Review of Dear White People (2014)

Moving picture, 108 minutes

Seen in 2020.

Black-themed parties at Obama-era US colleges. Some real-world examples are shown to the credits.

A brief summary of the plot is that an anarchist false-flags a racist invitation to a black-themed party originally planned by but already cancelled by campus satirists, stirring controversy to aid a Malcolm X-ish wing of the black student union at the fictional Ivy League university in reversing a decision to randomize dorm assignments. This faction prefers to have a more traditional dorm for blacks only.

Shot like a mainstream TV comedy-drama; the characters are simple and everybody’s very pretty. As in Do the Right Thing (1989), it’s debatable whether the central characters are doing the right thing or not.

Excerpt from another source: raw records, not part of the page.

adsorbed SOCl₂ on bare Mo(110), coverage 0.89 per nm², reacted: split into S (on Mo), O (on Mo) and 2 × Cl (on Mo), 1 S-O and 2 S-Cl bonds opened / r2SCAN+rVV10 / length of the shortest adsorbate-to-surface S-Mo bond: 2.39 Å / length of the shortest adsorbate-to-surface Cl-Mo bond: 2.50 Å / length of the shortest adsorbate-to-surface O-Mo bond: 2.01 Å
unpassivated, adsorbate-free Si(001) surface, 2×1, reaction B2H6(g) → BH3* + BH3* (dissociative adsorption; the two halves go to opposite ends of two neighbouring dimers) at whichever two nearby dimer atoms give the lowest path (bare Si and bare Si), 2.36 nm² cell / rev-vdW-DF2//r2SCAN+rVV10 (remark: not checked against measurements) / adsorption energy before reaction (negative if bound): -0.40 eV / overall reaction energy, from the separated reactants to the product: -1.05 eV / reaction energy for the lowest-energy site found, from separated reactants to product: -1.21 eV
α-cristobalite SiO2(101) with 4.9 single silanols per nm², band of the antisymmetric N-C stretch of CH3 bonded to N (mixed with the rock of CH3 bonded to N; the higher in wavenumber of 2 such; one mode per cell) at the reacting site after the step O-H* + HfCp(NMe2)3 → O-Hf(C5H5)(NMe2)2* + HNMe2, 1.6 nm² cell / r2SCAN+rVV10 (remark: not checked against measurements; the product may have lower forms) / integrated IR absorption intensity per cell, polarised along the surface normal: 14 km/mol
the reaction SiHOCH(CH2N(CH3)2)(CH3)* → SiOCH(CH2N(CH3)2)(CH3)* + H* on Ni-terminated δ-Ni2Si(100) (axes b < a < c) / r2SCAN+rVV10//rev-vdW-DF2 (remark: the same calculation in rev-vdW-DF2 missed its lab check; no saddle, as the path falls straight to the products) / energy barrier of the proposed pathway from the adsorbed reactant: 0.10 eV
gaseous GeEt3, name: triethylgermanium / ωB97X-D3(BJ) / ZPVE: 5.362 eV
aqueous cleavage of the Si-Si bond of Si(OH)-Si under the dimer of a nine-atom cage cut from Si(100) and capped with H (a cluster model of silicon) by HF, 3 further explicit waters, etchant at 1 mol/L, associative path / ωB97M-V/C-PCM//B3LYP-D4 (remark: this method missed its lab check) / complexation free energy at 25 °C (reactant complex minus separated reactants): 20.1 kJ/mol / ΔG for forming the first intermediate, an adduct, from the separate reactants at 25 °C: 66.1 kJ/mol / Gibbs free energy of TS2 (Si–Si bond cleavage) relative to the separated reactants at 25 °C: 85.7 kJ/mol / Gibbs energy of the 2nd intermediate with respect to the infinitely separated reactants at 25 °C (bond ruptured, new group attached to the centre): 78.0 kJ/mol / Gibbs free energy change at 25 °C from the separated reactants to the third transition state (2 H transfers): 79.4 kJ/mol / free energy of the product complex with respect to the isolated reactants at 25 °C: -82.2 kJ/mol
the aqueous cleavage of the Si-N bond of Si(NH2)-NH at a corner of the cage Si4(NH)6, whose other corners bear H (a cluster model of silicon nitride) by HF with H3O⁺, 3 further explicit waters, etchant at 1 mol/L, its parts already together, direct path with no adduct / ωB97M-V/SMD//B3LYP-D4 (remark: this method missed its lab check; ωB97M-V's Si-N barriers are far below those from measured etch rates) / Gibbs free energy of activation ΔG‡ at 25 °C for the greatest climb from the reactants or any previously reached minimum: 13.5 kJ/mol / log10 of the pseudo-first-order Eyring rate constant per bond in s⁻¹ at 25 °C and 1 mol/L preassociated etchant: 10.4
rutile TiO2 with 1 Lu for Ti and 1 Ta for Ti in 8 formula units, lowest arrangement found, stress-free, space group Cm, the ideal rutile cell's axes a ≤ b / DFT-PBEsol (remark: the same calculation in PBEsol on the r2SCAN+rVV10 structure missed its lab check; its symmetry isn't settled) / ion-clamped dielectric constant in the a direction: 6.28 / ε_∞ (E ∥ b): 6.28 / electronic (ion-clamped) permittivity along c: 7.31
low-density a-InGaZnO₄ model with ρ = 5.24 g·cm⁻³, O atom (bonded to 1 In, 1 Ga and 1 Zn; 3.82 Å from the defect) at interstitial H (charge +1; as a hydroxyl; nearest metals Zn at 2.4 Å, In at 2.5 Å, In at 2.7 Å, In at 2.7 Å and Zn at 3.6 Å) / DFT-r2SCAN (remark: not checked against measurements; a learned potential made the glass; without the cell's charged background, about 0.2 eV higher per unit of positive charge; with the core hole its sign may differ) / O 1s XPS binding energy shift (initial-state approximation) referenced to the mean of all O sites in the defect-free film: 0.02 eV / initial-state ΔBE(O 1s) vs. the same atom without the defect: 0.20 eV
Ru(EtCp) adsorbed on Ru(10-15) / optB88-vdW//rev-vdW-DF2 (remark: the same calculation in rev-vdW-DF2 missed its lab check) / formation energy relative to Ru(s), CH₄(g) and H₂(g): 4.40 eV
diamond-cubic Ge (Fd-3m), interstitial H, in the lowest form on its migration path / DFT-r2SCAN (remark: this method missed its lab check) / minimum eigenvalue of the elastic dipole tensor P(q = -1), electron chemical potential at the VBM (positive for a defect that expands the host): 1.8 eV / intermediate principal component of the defect elastic dipole in charge state -1, Fermi energy at the valence-band maximum, positive for a defect that expands the host: 2.1 eV / most positive principal value of the elastic dipole tensor for charge state -1, Fermi level pinned at the VBM (positive for an expansive defect): 2.1 eV
bare β-Si3N4(10-10), etch step *NH + HBr(g) → Br (on 1 Si) + *NH-H (HBr splitting its H-Br bond; once the site has reacted with 1 HBr), 1.32 nm² cell / rev-vdW-DF2//r2SCAN+rVV10 (remark: not checked against measurements; a barrierless path may exist; other bonds change too) / reverse barrier: 3.39 eV
3C-SiC (F-43m), Ni on C's site, neutral, 1e20 defects/cm³ / HSE06 (partly with r2SCAN force constants) + T-matrix and Boltzmann transport (remark: the same calculation in r2SCAN missed its lab check; may not be converged in the phonon mesh; from a small supercell, whose images affect the defect strongly) / κ_L reduction at 300 K: 74 % / thermal resistivity increment ΔW (300 K): 5.3 m K/kW
[Ag(C₂H₃N₃)(H₂O)₂]⁺(aq), distorted T-shaped, singlet, ligand bound by 1 ring N, protonated at ring N; ligand, in any protonation state: 1,2,4-triazole / ωB97M-V/SMD//B3LYP-D4 with no outer waters / Wiberg index of the bond between silver and the ligand's endocyclic nitrogen: 0.27 / smallest WBI between Ag and a coordinated water molecule: 0.06 / highest Wiberg bond index (WBI) between Ag and a coordinated water molecule: 0.15
gaseous [TaCl5]2, name: tantalum pentachloride dimer / ωB97X-D3(BJ) / separation between the tantalum atoms: 3.913 Å / minimum interatomic separation between Ta and Cl: 2.260 Å
an O vacancy near the interface of amorphous HfO2 on amorphous InGa3Zn2O8, 0.2 Å into the amorphous HfO2 from interface 1, total charge +2, reaction: H in the O vacancy + H on a nearby anion → the vacancy + H2 / DFT-r2SCAN (remark: one path at one site in one model; the reactants have a lower arrangement; the products have a lower arrangement; not checked against measurements) / total-energy change from initial to final state: -0.13 eV
Al (Fm-3m), in tension along [211], other stresses relaxed / DFT-r2SCAN (remark: past the first instability in r2SCAN) / true stress at 15% elongation: 9.28 GPa / true stress at 17.5% elongation: 9.45 GPa / true stress at 20% elongation: 9.37 GPa / true stress at 22.5% elongation: 9.04 GPa
amorphous 2:1:2 indium-gallium-zinc oxide, In atom (neighbours O at 2.10, 2.12, 2.13, 2.20, 2.21 and 2.60 Å; nearest metal Ga at 2.92 Å; 4.95 Å from the defect) at an O vacancy (charge +1; the missing O was bonded to 1 In, 1 Ga and 1 Zn; nearest metals Ga at 1.9 Å, Zn at 2.1 Å, Zn at 2.6 Å, In at 3.0 Å and Ga at 3.7 Å) / LAK on r2SCAN geometries (remark: not checked against measurements; a learned potential made the glass; the isotropic part lacks core polarization; this form is never the stable one in HSE06) / a_iso(¹¹⁵In): 96.0 MHz / weakest principal hyperfine coupling to the indium-115 nucleus: 89.0 MHz / second-strongest principal hyperfine coupling to the indium-115 nucleus: 89.0 MHz / largest-magnitude eigenvalue of the In-115 hyperfine matrix: 109 MHz
single Mo adatom on Au-substituted W(110) (Au in 1/4 of the top layer) / transition-state theory on r2SCAN+rVV10 (remark: not checked against measurements; the added element's arrangement is assumed; the prefactor is assumed, and may be tenfold off) / exchange rate per path with a surface atom at 25 °C: 0.00019 s⁻¹ / exchange rate per path with a surface atom at 100 °C: 0.39 s⁻¹ / exchange rate per path with a surface atom at 250 °C: 2300 s⁻¹ / exchange rate per path with a surface atom at 400 °C: 290000 s⁻¹
clean α-Al₂O₃(0001) surface, surface Al atom (bonded to 5 O; 1.5 Å below the adsorbate-free surface's top heavy atom) beside reacted SiHMe3 (split into C2H7Si (on Al and O) and CH3 (on Al)), coverage 0.73 per nm² / r2SCAN ΔSCF on r2SCAN+rVV10 geometries (remark: its lab check passed, but had no case like this; other products may be lower) / Al 2p3/2 binding energy shift relative to the substrate peak: 0.28 eV / initial-state contribution to the Al 2p3/2 core-level shift relative to the substrate peak: 0.15 eV / final-state contribution to the Al 2p3/2 core-level shift relative to the substrate peak: 0.13 eV
CH₃CH₂CH₂CH₂* → CH₃CH₂CH₂CH* + H* on Ni(111) / harmonic transition-state theory on optB88-vdW//rev-vdW-DF2 (remark: the same calculation in rev-vdW-DF2 missed its lab check on barriers) / log10 k_f(200 °C) in s⁻¹: 9.0 / log10 k_f(300 °C) in s⁻¹: 9.8 / log10 k_f(400 °C) in s⁻¹: 10.3 / base-10 logarithm of the per-site reverse rate constant in s⁻¹ at 300 °C and unit coverages: 7.3
splitting of surface-bound SiIOC(CH₃)(CHC(CH₃)(O)) into surface-bound acac and SiI fragments on the RuSi(110) slab (structure type CsCl) terminated by Ru and Si, acac: acetylacetonate / optB88-vdW//rev-vdW-DF2 (remark: not checked against measurements) / reaction energy relative to isolated adsorbed species, without coadsorbate interactions: 0.48 eV
perovskite BaZrO₃ with 4 Ba replaced by Ca in a supercell of 8 formula units, one quasi-random cell, stress-free, space group Pm / DD-PBE0 on r2SCAN+rVV10 geometries (remark: not checked against measurements) / calculated band gap: 5.4 eV
the aqueous conversion of [Cu(C4H3O6)(H2O)3]⁻ (square pyramidal, doublet, ligand bound by 1 alcohol O and 1 carboxyl O, protonated at alcohol O) to [Cu(C4H4O6)(OH)(H2O)]⁻ (square pyramidal, doublet, ligand bound by 1 alcohol OH and 2 carboxyl O, protonated at alcohol O and coordinated alcohol O), balanced by liquid water; ligand, in any protonation state: L-tartrate / ωB97M-V/SMD//B3LYP-D4 with 12 explicit outer waters and a learned potential's vibrations (remark: not checked against measurements; unsure by about 10 kJ/mol) / change in standard Gibbs free energy at 25 °C: 20.0 kJ/mol
amorphous 1:2:1 indium-gallium-zinc oxide, Zn atom (neighbours O at 1.92, 1.95, 2.11 and 2.34 Å; H at 1.78 Å; nearest metal In at 3.22 Å; 1.78 Å from the defect) at interstitial H (charge 0; as H on metal; nearest metals Zn at 1.8 Å, Ga at 2.5 Å, Ga at 2.9 Å, Ga at 3.0 Å and Ga at 3.1 Å) / LAK on r2SCAN geometries (remark: a learned potential made the glass; this form is never the stable one in HSE06) / s-projected atomic spin population (PAW sphere): -0.005 electrons / p-projected spin density integrated over the atomic PAW sphere: 0.014 electrons / d-projected spin population within the atomic PAW sphere: 0.054 electrons
monoclinic HfO₂ (P2₁/c), lanthanum dopant on a hafnium site, charge -1, no free-carrier scattering, 1e20 defects/cm³, axes a < b < c / r2SCAN + T-matrix and Boltzmann transport (remark: this method missed its lab check on dopants that give free carriers; the defect's scattering is probably a little low; the host's anharmonic force constants fit less well than usual) / a-axis phonon thermal conductivity at 300 K: 11.0 W/(m K) / lattice thermal conductivity along the b axis at 300 K: 12.2 W/(m K) / lattice thermal conductivity perpendicular to the ab plane at 300 K: 9.31 W/(m K)
dangling bond on a Ge atom back-bonded to three Ge atoms, with F added, near the interface between Al₂O₃ and Ge(001), 0.5 Å into the Ge from interface 2, the lower (001) face of Ge against Al2O3 / HISS (remark: one site in one model; shallow levels aren't counted; a lower structure may be missing; the defect moves or rebonds away from this site) / stable charge state throughout the Ge band gap: 0.00 e
the reaction CH3CH2CH2* → CH3CH2CH* + H* on Si-terminated PtSi(011) (axes b < a < c) / optB88-vdW//rev-vdW-DF2 (remark: the same calculation in rev-vdW-DF2 missed its lab check; the barrier may be too low, as DFT didn't follow the whole path) / forward activation barrier from the adsorbed reactant: 1.78 eV
lone gallium atom on a free-standing one-layer 1T-ZrS₂ membrane with one missing S atom in the top face / RPBE on r2SCAN+rVV10 geometries (remark: the same calculation in r2SCAN+rVV10 missed its lab check) / energy of the transition state for crossing the sheet, with the free atom as zero: 0.48 eV / ΔE_TS for passing through the sheet (ref. adatom on pristine sheet): 2.55 eV
amorphous In-Zn oxide (In:Zn = 1:2), O atom (bonded to 3 In; to 3 In and 1 Zn without the defect; 2.76 Å from the defect) at an O vacancy holding one H (charge -1; as H on metal; the missing O was bonded to 1 In and 3 Zn; nearest metals In at 1.9 Å, Zn at 1.9 Å, Zn at 2.3 Å, Zn at 2.4 Å and Zn at 3.6 Å) / LAK on r2SCAN geometries (remark: such values missed their lab check; a learned potential made the glass; it may ionize in a larger cell; metals trap two of the electrons, and in HSE06 such forms are almost never as stable as charge +1) / nuclear quadrupole coupling constant C_Q of ¹⁷O: 1.36 MHz
the reaction Ti(NH3)Cl* → TiCl* + NH3* on N/Ti-terminated TiN(100) / harmonic transition-state theory on optB88-vdW//rev-vdW-DF2 (remark: the same calculation in rev-vdW-DF2 missed its lab check on barriers) / log10 k_f(200 °C) in s⁻¹: 6.8 / log10 k_f(300 °C) in s⁻¹: 7.8 / log10 k_f(400 °C) in s⁻¹: 8.6 / base-10 logarithm of the per-site reverse rate constant in s⁻¹ at 300 °C and unit coverages: 10.7
reaction I2* → 2 I* on N-terminated ε-TaN(10-11) / harmonic transition-state theory on rev-vdW-DF2 (remark: this method missed its lab check on barriers; no saddle, as the path falls straight to the products; a reactant or product has no intact minimum) / base-10 logarithm of the per-site reverse rate constant in s⁻¹ at 300 °C and unit coverages: -12.2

It’s not clear why the anarchists want to preserve their black-only dorm. No arguments are heard for or against it. It is clear that the nominally random housing assignments are corrupt and non-random, as per the 2019 college admissions scandal, but that’s not the problem the activists go after, so the reasons for it are left unstated. That’s odd, since corruption seems to be cementing racism at the school. It’s clear that the president and his son both hold racist attitudes, but heroine Sam’s argument that her forgery merely revealed that racism, is specious. Her invitation was designed to provide a sense of social and moral legitimacy for passive racists by putting words in the mouth of an authority. The risks involved, such as criminal liability and loss of political credibility for impersonating your opponents, are ignored.

The technial details of Sams’s hack, like her election victory, are implausible, and the implementation of text messages on film is below average for the era. The creators were more concerned about the pretty people.